### Brief
Use the passage on Python coroutines and modules to answer these short questions.
(a) Which two things can bring a coroutine to an end?
(b) When is code that is not in a function or class executed?
(c) What name is given to the file that holds the sample module?

### Passage shown
Must be primed with next() before using

import re

def grep(pattern):
    re_pattern = re.compile(pattern)
    while True:
        line = yield
        if re_pattern.search(line):
            print(line)

Coroutines

Coroutines will continue until they fall out of scope or hit a return statement

>>> grep_coroutine = grep('sun')
>>> next(grep_coroutine)  # Prime the coroutine
>>> grep_coroutine.send('sunny')
sunny
>>> grep_coroutine.send('cloudy')
>>> grep_coroutine.send('asunder')
asunder

Dunder Main

All Python files are modules
- Any code not in a function or class is executed at import
Most code in a module should be contained within functions or classes

Modules executed directly should use a dunder main test

if __name__ == '__main__':
    # Running as the main program
    ...

A common practice is to place the main logic in a function

def main():
    # Do useful things here
    ...

if __name__ == '__main__':
    main()

Modules - Creating

For a module that will never be executed directly
- Do NOT include a shebang
- Ensure it is not executable
- Ensure all code is contained in functions or classes
- Create docstrings

Modules - Creating

A sample module

Create a file called mymath.py

"""
Pretty much the best math module ever
"""

def add(num1, num2):
    """
    Add two numbers
    """
    return num1 + num2

def multiply(num1, num2):
    """
    Multiply two numbers
    """

### Information
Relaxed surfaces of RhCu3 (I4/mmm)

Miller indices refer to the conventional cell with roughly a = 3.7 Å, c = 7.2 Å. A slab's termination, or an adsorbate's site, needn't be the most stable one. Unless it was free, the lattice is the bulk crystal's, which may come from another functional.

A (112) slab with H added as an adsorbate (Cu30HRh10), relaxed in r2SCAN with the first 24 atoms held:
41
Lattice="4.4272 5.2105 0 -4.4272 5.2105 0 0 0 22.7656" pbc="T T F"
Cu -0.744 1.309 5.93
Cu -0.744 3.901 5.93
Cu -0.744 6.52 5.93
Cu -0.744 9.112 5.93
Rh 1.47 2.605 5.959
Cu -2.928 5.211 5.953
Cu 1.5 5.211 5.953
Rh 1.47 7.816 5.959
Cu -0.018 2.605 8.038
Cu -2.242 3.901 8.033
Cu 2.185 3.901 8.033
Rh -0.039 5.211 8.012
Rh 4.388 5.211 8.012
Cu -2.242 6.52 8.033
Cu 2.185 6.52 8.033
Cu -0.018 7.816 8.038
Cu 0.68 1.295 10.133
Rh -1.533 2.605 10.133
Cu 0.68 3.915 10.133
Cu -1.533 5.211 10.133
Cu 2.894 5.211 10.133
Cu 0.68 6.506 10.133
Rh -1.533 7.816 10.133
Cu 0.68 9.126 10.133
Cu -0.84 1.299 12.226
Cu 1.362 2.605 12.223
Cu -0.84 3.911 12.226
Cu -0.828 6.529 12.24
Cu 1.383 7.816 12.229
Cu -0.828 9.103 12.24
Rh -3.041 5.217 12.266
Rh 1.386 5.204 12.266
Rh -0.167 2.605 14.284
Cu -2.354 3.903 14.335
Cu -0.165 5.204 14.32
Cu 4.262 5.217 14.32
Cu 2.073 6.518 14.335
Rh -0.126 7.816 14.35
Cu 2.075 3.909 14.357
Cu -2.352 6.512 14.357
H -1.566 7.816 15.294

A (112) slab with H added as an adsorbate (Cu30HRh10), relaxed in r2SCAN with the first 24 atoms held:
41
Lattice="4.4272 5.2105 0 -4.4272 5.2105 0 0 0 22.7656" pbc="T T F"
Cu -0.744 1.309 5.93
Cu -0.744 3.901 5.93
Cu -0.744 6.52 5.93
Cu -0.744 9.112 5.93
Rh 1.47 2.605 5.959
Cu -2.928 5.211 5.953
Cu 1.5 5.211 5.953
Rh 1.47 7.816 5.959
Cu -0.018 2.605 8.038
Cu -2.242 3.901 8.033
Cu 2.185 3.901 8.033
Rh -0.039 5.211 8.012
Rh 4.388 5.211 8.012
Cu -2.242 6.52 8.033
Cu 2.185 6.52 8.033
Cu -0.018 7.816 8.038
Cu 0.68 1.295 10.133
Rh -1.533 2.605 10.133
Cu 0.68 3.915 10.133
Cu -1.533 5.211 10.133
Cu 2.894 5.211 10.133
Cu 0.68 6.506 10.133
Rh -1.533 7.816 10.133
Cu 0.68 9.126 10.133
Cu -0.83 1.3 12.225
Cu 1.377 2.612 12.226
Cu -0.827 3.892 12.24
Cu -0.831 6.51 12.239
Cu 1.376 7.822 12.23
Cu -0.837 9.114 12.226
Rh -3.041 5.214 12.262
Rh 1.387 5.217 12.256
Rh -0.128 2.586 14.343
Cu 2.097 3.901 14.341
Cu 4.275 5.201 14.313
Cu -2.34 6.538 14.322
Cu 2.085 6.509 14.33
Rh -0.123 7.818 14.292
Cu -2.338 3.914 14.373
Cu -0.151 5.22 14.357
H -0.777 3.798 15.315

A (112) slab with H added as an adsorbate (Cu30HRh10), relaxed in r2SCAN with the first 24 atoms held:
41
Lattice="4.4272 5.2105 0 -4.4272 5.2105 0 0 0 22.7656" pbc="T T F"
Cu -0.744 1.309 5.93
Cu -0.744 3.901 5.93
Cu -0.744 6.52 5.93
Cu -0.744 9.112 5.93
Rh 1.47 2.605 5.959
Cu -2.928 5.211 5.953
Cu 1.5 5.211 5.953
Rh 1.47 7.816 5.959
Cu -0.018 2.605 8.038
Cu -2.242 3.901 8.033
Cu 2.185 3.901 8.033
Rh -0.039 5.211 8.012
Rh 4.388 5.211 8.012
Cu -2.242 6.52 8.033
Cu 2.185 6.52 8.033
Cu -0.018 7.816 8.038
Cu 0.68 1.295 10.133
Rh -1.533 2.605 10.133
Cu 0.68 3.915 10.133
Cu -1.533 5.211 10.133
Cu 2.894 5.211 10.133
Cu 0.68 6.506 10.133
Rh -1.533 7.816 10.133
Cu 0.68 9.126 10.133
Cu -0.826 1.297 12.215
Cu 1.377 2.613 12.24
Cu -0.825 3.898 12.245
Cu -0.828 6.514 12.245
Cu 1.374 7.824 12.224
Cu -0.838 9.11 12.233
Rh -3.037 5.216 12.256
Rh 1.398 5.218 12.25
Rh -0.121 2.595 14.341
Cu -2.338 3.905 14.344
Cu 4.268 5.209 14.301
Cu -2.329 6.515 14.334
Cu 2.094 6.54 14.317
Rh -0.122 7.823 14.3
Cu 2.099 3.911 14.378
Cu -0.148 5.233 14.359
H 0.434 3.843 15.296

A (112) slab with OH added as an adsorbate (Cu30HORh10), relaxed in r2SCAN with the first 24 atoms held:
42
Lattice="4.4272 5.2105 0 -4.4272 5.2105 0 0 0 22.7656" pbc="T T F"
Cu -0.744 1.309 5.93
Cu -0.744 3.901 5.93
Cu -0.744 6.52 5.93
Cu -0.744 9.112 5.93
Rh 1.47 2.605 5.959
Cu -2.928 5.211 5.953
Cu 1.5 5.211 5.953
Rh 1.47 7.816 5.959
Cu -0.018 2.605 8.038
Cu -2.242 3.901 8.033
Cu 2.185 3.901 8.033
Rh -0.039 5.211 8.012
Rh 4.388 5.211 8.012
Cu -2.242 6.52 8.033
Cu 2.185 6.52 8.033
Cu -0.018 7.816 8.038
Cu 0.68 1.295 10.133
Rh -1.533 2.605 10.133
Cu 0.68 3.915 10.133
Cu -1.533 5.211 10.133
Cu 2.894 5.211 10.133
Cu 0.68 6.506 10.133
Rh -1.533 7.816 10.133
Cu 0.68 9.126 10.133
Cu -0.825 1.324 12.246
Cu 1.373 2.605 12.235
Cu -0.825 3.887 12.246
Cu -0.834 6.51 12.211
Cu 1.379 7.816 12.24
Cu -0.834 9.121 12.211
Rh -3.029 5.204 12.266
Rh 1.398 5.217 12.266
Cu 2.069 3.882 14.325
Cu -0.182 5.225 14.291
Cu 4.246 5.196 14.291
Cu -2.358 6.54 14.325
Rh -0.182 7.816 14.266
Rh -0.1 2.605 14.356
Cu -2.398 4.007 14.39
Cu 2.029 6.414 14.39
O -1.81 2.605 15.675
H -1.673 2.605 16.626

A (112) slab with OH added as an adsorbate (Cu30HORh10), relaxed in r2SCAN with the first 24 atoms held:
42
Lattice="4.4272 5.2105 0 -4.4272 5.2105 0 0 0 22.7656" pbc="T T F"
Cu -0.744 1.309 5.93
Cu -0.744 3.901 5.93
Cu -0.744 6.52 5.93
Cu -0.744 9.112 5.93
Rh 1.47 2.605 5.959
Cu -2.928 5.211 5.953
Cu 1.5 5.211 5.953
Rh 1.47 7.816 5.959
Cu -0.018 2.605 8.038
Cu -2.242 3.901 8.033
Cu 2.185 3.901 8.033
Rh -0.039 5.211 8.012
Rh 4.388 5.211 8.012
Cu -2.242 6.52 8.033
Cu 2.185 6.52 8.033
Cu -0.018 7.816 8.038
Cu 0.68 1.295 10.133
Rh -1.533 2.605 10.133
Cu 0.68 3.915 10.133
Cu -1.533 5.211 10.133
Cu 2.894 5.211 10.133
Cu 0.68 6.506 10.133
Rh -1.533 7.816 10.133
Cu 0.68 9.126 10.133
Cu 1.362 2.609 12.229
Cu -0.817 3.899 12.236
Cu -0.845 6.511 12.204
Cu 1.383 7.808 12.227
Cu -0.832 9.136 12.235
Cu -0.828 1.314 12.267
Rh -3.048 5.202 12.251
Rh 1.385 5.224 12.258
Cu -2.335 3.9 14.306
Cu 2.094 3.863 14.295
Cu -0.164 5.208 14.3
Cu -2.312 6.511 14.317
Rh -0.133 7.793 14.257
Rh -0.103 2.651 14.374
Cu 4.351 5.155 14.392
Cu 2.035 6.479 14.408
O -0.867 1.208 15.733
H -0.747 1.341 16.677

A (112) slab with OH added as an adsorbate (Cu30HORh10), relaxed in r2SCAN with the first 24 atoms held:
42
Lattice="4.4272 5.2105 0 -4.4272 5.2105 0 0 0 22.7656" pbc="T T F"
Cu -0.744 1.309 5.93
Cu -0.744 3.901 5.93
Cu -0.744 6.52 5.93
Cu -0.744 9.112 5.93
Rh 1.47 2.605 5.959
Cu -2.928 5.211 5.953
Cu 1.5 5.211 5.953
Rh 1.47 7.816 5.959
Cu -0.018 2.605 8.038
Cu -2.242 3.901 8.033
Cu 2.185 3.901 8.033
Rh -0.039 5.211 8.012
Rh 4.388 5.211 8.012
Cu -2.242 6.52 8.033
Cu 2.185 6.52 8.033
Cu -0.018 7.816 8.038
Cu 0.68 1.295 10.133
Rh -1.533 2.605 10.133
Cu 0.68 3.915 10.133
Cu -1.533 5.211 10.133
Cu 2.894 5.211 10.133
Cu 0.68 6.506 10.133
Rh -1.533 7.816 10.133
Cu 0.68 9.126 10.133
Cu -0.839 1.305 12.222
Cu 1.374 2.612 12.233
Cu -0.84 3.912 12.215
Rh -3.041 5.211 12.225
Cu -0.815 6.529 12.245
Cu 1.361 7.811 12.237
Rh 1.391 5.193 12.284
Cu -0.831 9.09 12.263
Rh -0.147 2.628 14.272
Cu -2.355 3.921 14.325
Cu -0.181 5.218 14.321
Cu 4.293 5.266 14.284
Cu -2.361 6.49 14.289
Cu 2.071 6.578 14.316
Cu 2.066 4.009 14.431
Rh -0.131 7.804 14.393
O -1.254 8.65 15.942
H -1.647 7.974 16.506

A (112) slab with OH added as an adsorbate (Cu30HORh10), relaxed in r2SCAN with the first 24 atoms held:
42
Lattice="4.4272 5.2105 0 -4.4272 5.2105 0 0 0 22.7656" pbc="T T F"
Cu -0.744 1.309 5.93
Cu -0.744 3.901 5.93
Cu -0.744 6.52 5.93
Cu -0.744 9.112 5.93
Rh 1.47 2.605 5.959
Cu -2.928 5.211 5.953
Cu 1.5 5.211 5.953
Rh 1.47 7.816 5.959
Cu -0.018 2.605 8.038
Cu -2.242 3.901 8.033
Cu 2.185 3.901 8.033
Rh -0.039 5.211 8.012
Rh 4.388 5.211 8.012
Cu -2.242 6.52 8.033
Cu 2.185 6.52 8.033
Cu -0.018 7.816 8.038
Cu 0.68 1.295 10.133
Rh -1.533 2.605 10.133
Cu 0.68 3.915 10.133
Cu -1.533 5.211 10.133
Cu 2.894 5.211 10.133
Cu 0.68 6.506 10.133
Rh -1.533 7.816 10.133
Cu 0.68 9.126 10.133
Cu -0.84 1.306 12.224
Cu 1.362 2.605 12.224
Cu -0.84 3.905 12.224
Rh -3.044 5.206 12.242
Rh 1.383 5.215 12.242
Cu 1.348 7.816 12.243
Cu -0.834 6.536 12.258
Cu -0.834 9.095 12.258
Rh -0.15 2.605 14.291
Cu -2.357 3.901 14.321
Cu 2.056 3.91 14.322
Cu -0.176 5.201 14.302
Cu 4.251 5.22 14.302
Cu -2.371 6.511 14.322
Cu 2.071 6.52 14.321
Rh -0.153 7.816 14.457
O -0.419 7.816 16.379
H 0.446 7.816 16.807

### Output
(a) Falling out of scope or hitting a return statement
(b) At import
(c) mymath.py